→ Problem statement: From the document excerpt on clinging and too much information, list everything that companies are said to optimize for.

→ Document excerpt:
****************

There’s a famous Borges story about mapmakers who are so obsessed with detail that they produce a map of an empire at a 1:1 scale, covering the entire territory. Later generations find this gigantic map useless and abandon it.


That map feels like a metaphor for our age. As data becomes abundant and accessible, it often doesn’t clarify the world. In many ways, it obscures it.


Companies optimize for productivity, growth, and options, yet lose sight of their impact on the planet.


Lovers learn about attachment styles and red flags, yet avoid honest, direct conversations.


People move from podcast to podcast, framework to framework, refining how they think about themselves, yet never take the actions that would make them happy.


Too much information doesn’t just overwhelm us. It cuts us off from what matters. It blocks our hearts.


There’s a passage where the Buddha says, “What I could teach is greater than all the leaves in this forest.” Then he picks up a handful and continues: “Yet what I teach fits in the palm of my hand.”


That handful of leaves is the truth that suffering comes from clinging: the mind’s attempt to hold on to what cannot be held.


We cling not just to possessions, but to identities, outcomes, and interpretations. The version of your partner you wish were real. The version of yourself you think you need to become.


When we cling, we don’t just gather information. We use it to tighten our squeeze on life. This is why more knowledge often brings disempowerment.

****************

→ Provided information:

Band-gap energy
- Cs₂Tl₂Cl₆: 2.5 eV
- CsZn0.25W1.75O6: 3.5 eV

Laboratory data

Researchers measured CdS (P63mc, wurtzite) and found that its elastic constant C12 is 50.4 GPa.

When Al70.4Pd21.2Mn8.4 (icosahedral quasicrystal) is measured, the elastic constant C12 is 67 GPa.

Researchers measured CdS and found that its elastic constant C12 is 53.34 GPa.

When SiC (F-43m, 3C) is measured, the elastic constant C12 is 136 GPa.

Researchers measured ZnSe (298 K) and found that its elastic constant C12 is 53.4 GPa.

Researchers measured Mg (adiabatic, 298 K) and found that its elastic constant C12 is 25 GPa.

When NaAl(SO4)2(H2O)12 (298 K) is measured, the elastic constant C12 is 22.02 GPa.

When BaSO4 (barite, 298 K) is measured, the elastic constant C12 is 47.7 GPa.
{"formula": "NaMgF3 (orthorhombic perovskite, 298 K)", "source": "experimental", "elastic constant C13 [GPa]": 45}
{"formula": "SiO2 (quartz, trigonal, 298 K)", "source": "experimental", "elastic constant C13 [GPa]": 12}
{"formula": "Na0.47Ca0.53Al1.53Si2.47O8 (plagioclase, twinned natural crystal, treated as monoclinic)", "source": "experimental", "elastic constant C13 [GPa]": 44}
{"formula": "TiO2 (P42/mnm, rutile)", "source": "experimental", "elastic constant C13 [GPa]": 148}
{"formula": "LiGaO2 (orthorhombic)", "source": "experimental", "elastic constant C13 [GPa]": 28}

{"formula": "Mn2SiO4 (Mg2SiO4 type)", "source": "experimental", "melting point [°C]": 1345}
{"formula": "MnO", "source": "experimental", "melting point [°C]": 1780}
{"formula": "Tl3Bi2Cl9 (incongruent)", "source": "experimental", "melting point [°C]": 225}
{"formula": "MoAl", "source": "experimental", "melting point [°C]": 1699}
{"formula": "BeBr2", "source": "experimental", "melting point [°C]": 490}
{"formula": "Yb", "source": "experimental", "melting point [°C]": 817}
{"formula": "KNO3", "source": "experimental", "melting point [°C]": 341}
{"formula": "Cu (deoxidized copper, 99.9+% Cu)", "source": "experimental", "melting point [°C]": 1082}
{"formula": "Au0.572Ag0.378Pt0.050", "source": "experimental", "melting point [°C]": 1029}
{"formula": "TiC", "source": "experimental", "melting point [°C]": 3060}
{"formula": "Cu2CoSiS4", "source": "experimental", "melting point [°C]": 1071}
{"formula": "MnS (approximate)", "source": "experimental", "melting point [°C]": 1600}
{"formula": "LaCu3 (incongruent)", "source": "experimental", "melting point [°C]": 793}
{"formula": "Ag2S (argentite)", "source": "experimental", "melting point [°C]": 835}
{"formula": "NbF5", "source": "experimental", "melting point [°C]": 77}
{"formula": "Tl2TeBr6", "source": "experimental", "melting point [°C]": 536}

{"formula": "NbSi2 (P6422): Solubility limit of Ti replacing Nb in C40 NbSi2 at 1000 degC, as the lower end of the measured bracket (the limit lies between 76% and 79.5% Ti on the metal site)", "source": "experimental", "value [% of metal sites]": 76}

Table 3. Band gap of some solids
Material	$E_g$ (eV)
EuV2BiO8	2.64
Cd2BiVO6	2.78
Bi2MoO6	2.7
RuBi3	0
Bi2Pd	0
LuBi	0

Laboratory data

Task: give the experimental result for Gd (in the basal plane).
Answer: Curie-Weiss temperature 317 K

Q: What Curie-Weiss temperature has been measured for HoBa2Cu3O7 (orthorhombic 1-2-3)?
A: -10.3 K.

Task: give the experimental result for Gd.
Answer: Curie-Weiss temperature 317 K

Task: give the experimental result for CuCl2 (monoclinic).
Answer: Curie-Weiss temperature -109 K

Q: What Curie-Weiss temperature has been measured for CuSO4(H2O)5 (field parallel to the near-uniaxial magnetic axis)?
A: -4.5 K.

Task: give the experimental result for EuI2 (monoclinic).
Answer: Curie-Weiss temperature 5 K

Task: give the experimental result for TbCoSi3.
Answer: Curie-Weiss temperature -22 K

Q: What Curie-Weiss temperature has been measured for Tb2O2SO4 (powder)?
A: -5.6 K.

What is the band gap of RbFe2As2? It has none, as it is a metal. The band gap in LaBiFe2O6 amounts to about 2.17 eV. Iron orthoniobate (FeNbO4) is known to have a band gap of 2.05 eV. FeAgO2 is a semiconductor whose band gap is 1.82 eV. Yttrium orthoferrite's band gap is about 2.6 eV. The valence and conduction bands of YbFO are separated by 2.1 eV. Another example is Ba3FeS4Cl, with a band gap of 1.65 eV. Er2Fe3Si5 is metallic, so its band gap is 0 eV. Neodymium orthoferrite (NdFeO3) is a semiconductor. Its band gap is approximately 2.06 eV. FeSi4P4 is a semiconductor with a band gap of about 1.18 eV.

{"formula": "Pb(Mg0.2167Nb0.4333Ti0.35)O3 (ceramic, perovskite, poled ceramic, perpendicular to poling axis, constant stress, in the basal plane, 298 K)", "source": "experimental", "static permittivity": 4610}
{"formula": "LiGaO2 (unclamped, eps33, along c)", "source": "experimental", "static permittivity": 8.8}
{"formula": "LiH3(SeO3)2 (tensor component 22, along b, 298 K)", "source": "experimental", "static permittivity": 13}
{"formula": "Ba2NaNb5O15 (point group mm2, along c)", "source": "experimental", "static permittivity": 32}
{"formula": "K0.5Na0.5NbO3 (ceramic, hot-pressed)", "source": "experimental", "static permittivity": 420}
{"formula": "CdS (P63mc, wurtzite, one of two listed values)", "source": "experimental", "static permittivity": 8.4}
{"formula": "La0.5Ca0.5Mg0.25Ti0.75O3 (ceramic, at 5.5 GHz)", "source": "experimental", "static permittivity": 43}
{"formula": "Ba0.777Pb0.090Ca0.133TiO3 (ceramic, tetragonal perovskite, poled, free (constant stress), parallel to poling axis)", "source": "experimental", "static permittivity": 450}
{"formula": "Li3AlB2O6 (ceramic, microwave frequency)", "source": "experimental", "static permittivity": 4.9}
{"formula": "AlN (film, effective thin-film value eps33,f, along c)", "source": "experimental", "static permittivity": 10}
{"formula": "Ta2O5 (film, thick film, sputtered)", "source": "experimental", "static permittivity": 50}
{"formula": "InP (at 0.5 THz)", "source": "experimental", "static permittivity": 13}
{"formula": "Al2O3 (along a, 298 K)", "source": "experimental", "static permittivity": 9.3}
{"formula": "Ba2Sr3Ta4O15 (ceramic, microwave)", "source": "experimental", "static permittivity": 35}
{"formula": "BeO (at 10 GHz)", "source": "experimental", "static permittivity": 6.6}
{"formula": "Pb0.5Ca0.5Fe0.5Ta0.5O3 (ceramic, at microwave frequency)", "source": "experimental", "static permittivity": 84}
{"formula": "GaAs (at 10 GHz)", "source": "experimental", "static permittivity": 13}
{"formula": "RbHSO4 (at 100 kHz, along c, 298 K)", "source": "experimental", "static permittivity": 10}
{"formula": "Si3N4 (approximate)", "source": "experimental", "static permittivity": 7.5}
{"formula": "La0.75Mg0.5Ta0.25W0.25O3 (ceramic, at microwave frequency)", "source": "experimental", "static permittivity": 24}
{"formula": "PbZr0.4Ti0.6O3 (film, at zero field, epitaxial film, mostly c-axis oriented, along c)", "source": "experimental", "static permittivity": 170}
{"formula": "KAl3Si3O10(OH)2 (muscovite, at 1 MHz)", "source": "experimental", "static permittivity": 7.6}
{"formula": "H2O (polycrystal, ice, low-frequency limit, from Curie-Weiss fit, 273 K)", "source": "experimental", "static permittivity": 93}
{"formula": "Pb0.988(Ti0.48Zr0.52)0.976Nb0.024O3 (ceramic, poled, perpendicular to poling axis, constant stress (free))", "source": "experimental", "static permittivity": 1730}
The energy gap of TaCuS₃ is about 1.24 eV. The energy gap of KTaN₂ is 2.5 eV. Consider tantalum dioxyfluoride, which has an energy gap of approximately 4.1 eV. The valence and conduction bands of RbTaN₂ are separated by around 2.5 eV.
Values from experiment

Researchers measured NiAlFeO4 and found that its Curie temperature is 470 K.

Researchers measured Ni2MnGe (approximate value) and found that its Curie temperature is 320 K.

Measured properties

Experiments find that Mg2SiO4 (Pnma, forsterite, 298 K) has a heat capacity of 118 J/(mol K).
Experiments find that Be (polycrystal, commercial grade I-70A) has a heat capacity of 16 J/(mol K).
Experiment gives Na2O (96.76% pure sample, 298 K) a heat capacity of 73 J/(mol K).
Experiment gives BN (ceramic, hexagonal, 298 K) a heat capacity of 20 J/(mol K).
Experiments find that Au (fcc, 298 K) has a heat capacity of 25 J/(mol K).
Experiment gives Ta (mean over the range, 288 to 373 K) a heat capacity of 26 J/(mol K).
Experiment gives Gd3Sc2Ga3O12 (garnet, Nd,Cr-codoped) a heat capacity of 386 J/(mol K).
Experiment gives TaC (298.16 K) a heat capacity of 37 J/(mol K).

Measurements on KCNS (at 589 nm, middle principal value, 298 K) yield a refractive index of 1.7.

By experiment, one obtains for BN (film, at 541 nm, glassy film from B2H6 and NH3 in H2, deposited at 900 C) a refractive index of 1.7.

Measurements on ZnSe (film, near-IR) yield a refractive index of 2.4.

Measurements on WSi2 (I4/mmm, at 193.7 nm, C11b, along c) yield a refractive index of 1.1.

Measurements on NH4B5O8(H2O)4 (Aea2, at 589 nm, greatest principal value) yield a refractive index of 1.5.

By experiment, one obtains for Al2SiO5 (Pnnm, at 589 nm, andalusite, extrapolated to pure composition, least principal value) a refractive index of 1.6.

Measurements on CoGa2O4 (at 800 nm, spinel) yield a refractive index of 2.

Measurements on FeSO4(H2O)4 (at 589 nm, middle principal value) yield a refractive index of 1.5.

Measurements on KMg3AlSi3O10F2 (at 589 nm, fluorphlogopite, monoclinic, greatest principal value) yield a refractive index of 1.5.

Measurements on KClO4 (at 589 nm, orthorhombic) yield a refractive index of 1.5.

Measurements on B2O3 (amorphous, at 589 nm, dense glass, densified glass) yield a refractive index of 1.5.

Measurements on Mg0.8Fe1.2SiO4 (Pnma, at 589 nm, olivine, least principal value) yield a refractive index of 1.8.

Measurements on La2(CO3)3(H2O)9 (at 589 nm, lanthanite, middle principal value) yield a refractive index of 1.6.

Measurements on Mn3AsO4(OH)4 (at 589 nm, flinkite) yield a refractive index of 1.8.

By experiment, one obtains for Cu2(OH)3Cl (at 589 nm, paratacamite, middle principal value) a refractive index of 1.8.

Measurements on MnAl2Si2O6(OH)4 (at 589 nm, carpholite, least principal value) yield a refractive index of 1.6.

Experimental results

As measured, Mn (rounded to nearest 10 C) is found to have a melting point of 1240 °C.

As measured, S (rhombic α) is found to have a melting point of 113 °C.

Si (diamond type) was studied experimentally, and its melting point equals 1410 °C.

As measured, Li10(CrO4)3(OH)4 is found to have a melting point of 430 °C.

Li2CdGeS4 (possibly incongruent, residual Li2Sx flux present) was studied experimentally, and its melting point equals 892 °C.

As measured, LiOH is found to have a melting point of 471.3 °C.

As measured, Al2O3 (R-3c, corundum, ruby, 0.05 wt% Cr2O3) is found to have a melting point of 2040 °C.

As measured, GaS is found to have a melting point of 970 °C.

KBr was studied experimentally, and its melting point equals 727 °C.

As measured, ScC (cubic) is found to have a melting point of 1800 °C.

TiN was studied experimentally, and its melting point equals 2880 °C.

As measured, UO2 (cubic) is found to have a melting point of 2847 °C.

As measured, SiCl3(NCS) is found to have a melting point of -75 °C.

As measured, Na2FeS2 (incongruent) is found to have a melting point of 660 °C.

NaAlGe3O8 (feldspar) was studied experimentally, and its melting point equals 1067 °C.

SrI2 was studied experimentally, and its melting point equals 528 °C.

Pd0.18Au0.22Ag0.6 (partial (direct) coefficient in ternary alloy, Au as dependent component, for Ag, 1048 K) | measured | diffusion coefficient 5.22e-12 cm²/s
Cu0.345Zn0.655 (I-43m, γ, D8_2 cubic, 65.3-65.7 at% Zn, from interdiffusion and marker movement, for Cu, 648 K) | measured | diffusion coefficient 1.4e-09 cm²/s
Ge (for Li, 1073 K) | measured | diffusion coefficient 2e-05 cm²/s
Si (substitutional Fe0 component only, depth profile, for Fe, 703 K) | measured | diffusion coefficient 8.3e-09 cm²/s
Be (P63/mmc, α, hcp, Au-implanted, solubility-limited, for Au, along c, 938 K) | measured | diffusion coefficient 1.5e-12 cm²/s
CdS (approximate value, for Se, 1173 K) | measured | diffusion coefficient 1.2e-09 cm²/s
Si (interstitial Cr, from CrB pairing, p-type, for Cr, 298 K) | measured | diffusion coefficient 5.3e-17 cm²/s
AgBr (average over 0-0.1 mol% Pb2+, for Pb, 473 K) | measured | diffusion coefficient 1e-08 cm²/s
Zr (P63/mmc, α, random crystal orientation, for Cu, 1108 K) | measured | diffusion coefficient 3.3e-08 cm²/s
Fe (α, for N, 293 K) | measured | diffusion coefficient 8.8e-17 cm²/s
Ag0.835Cd0.165 (partial (intrinsic) coefficient in concentration gradient, for Cd, 1073.5 K) | measured | diffusion coefficient 7.79e-09 cm²/s
La0.80Sr0.20CoO3 (tracer D*, 1 atm O2, for O, 973 K) | measured | diffusion coefficient 1.04e-10 cm²/s
AgBr (2-4 mol% Cd, for Cd, 572 K) | measured | diffusion coefficient 1.1e-07 cm²/s
Ti (α, for N, 1123 K) | measured | diffusion coefficient 1.81e-11 cm²/s
Fe (for H, 298 K) | measured | diffusion coefficient 8.3e-05 cm²/s
Si (read from Arrhenius plot, for B, 1379 K) | measured | diffusion coefficient 4e-13 cm²/s
AgCl (Pb-Ag interdiffusion, AgCl saturated with PbCl2, for Pb, 543 K) | measured | diffusion coefficient 2.4e-09 cm²/s
Fe0.75Al0.25 (for H, 298 K) | measured | diffusion coefficient 1.45e-09 cm²/s
Cu0.983In0.017 (intrinsic diffusion coefficient, for Cu, 1089 K) | measured | diffusion coefficient 4.95e-10 cm²/s
CdS (for Na, 1073 K) | measured | diffusion coefficient 3e-07 cm²/s
Cr2O3 (polycrystal, lattice diffusion, pO2 = 10^4 Pa, for O, 1173 K) | measured | diffusion coefficient 1.4e-17 cm²/s
Fe (bcc, for C, 773 K) | measured | diffusion coefficient 4e-08 cm²/s
LiGa (β, 50.0 at.% Li, stoichiometric, for Li, 298 K) | measured | diffusion coefficient 8.5e-07 cm²/s
La0.4Sr0.6FeO3 (chemical diffusion, oxygen-deficient, approximate, for O, 973 K) | measured | diffusion coefficient 2.5e-06 cm²/s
Reported measurements

Mo (1273 K) | experimental | thermal conductivity 105 W/(m K)
Ag6.5Sb6.5Ge37Te50 (rhombohedral, 300 K) | experimental | thermal conductivity 1.9 W/(m K)
Be (polycrystal, extruded) | experimental | thermal conductivity 179 W/(m K)
Y3Sc2Ga3O12 (Ia-3d, garnet, Ho,Cr,Tm-doped laser crystal) | experimental | thermal conductivity 8.3 W/(m K)
CaO (ceramic, 773 K) | experimental | thermal conductivity 8.1 W/(m K)
ZnS (polycrystal, CVD) | experimental | thermal conductivity 17.22 W/(m K)
Cu0.706Zn0.294 (173 K) | experimental | thermal conductivity 90 W/(m K)
Si (polycrystal, polysilicon) | experimental | thermal conductivity 28 W/(m K)
Al (polycrystal, commercial purity, 99.5% Al) | experimental | thermal conductivity 220 W/(m K)
C (polycrystal, diamond, artificial polycrystalline diamond) | experimental | thermal conductivity 1600 W/(m K)
K8Ga8Sn38 (Pm-3n, clathrate-I, 298 K) | experimental | thermal conductivity 1.4 W/(m K)
SiC (ceramic, hot-pressed, 873 K) | experimental | thermal conductivity 50 W/(m K)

Values from experiment

formula	value (measured) [eV per unit Se fraction]
SbSeI (Pnma, nanostructure): Slope of the indirect (forbidden) band gap of SbS(1-y)Se(y)I against the Se fraction y, from a linear fit over y = 0 to 1 (1.852 eV at y = 0; slope uncertainty 0.009 eV). Negative means the gap narrows as Se replaces S, so replacing all the Se of SbSeI by S widens the gap by 0.210 eV	-0.21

****************

→ Task response: Productivity, growth, and options.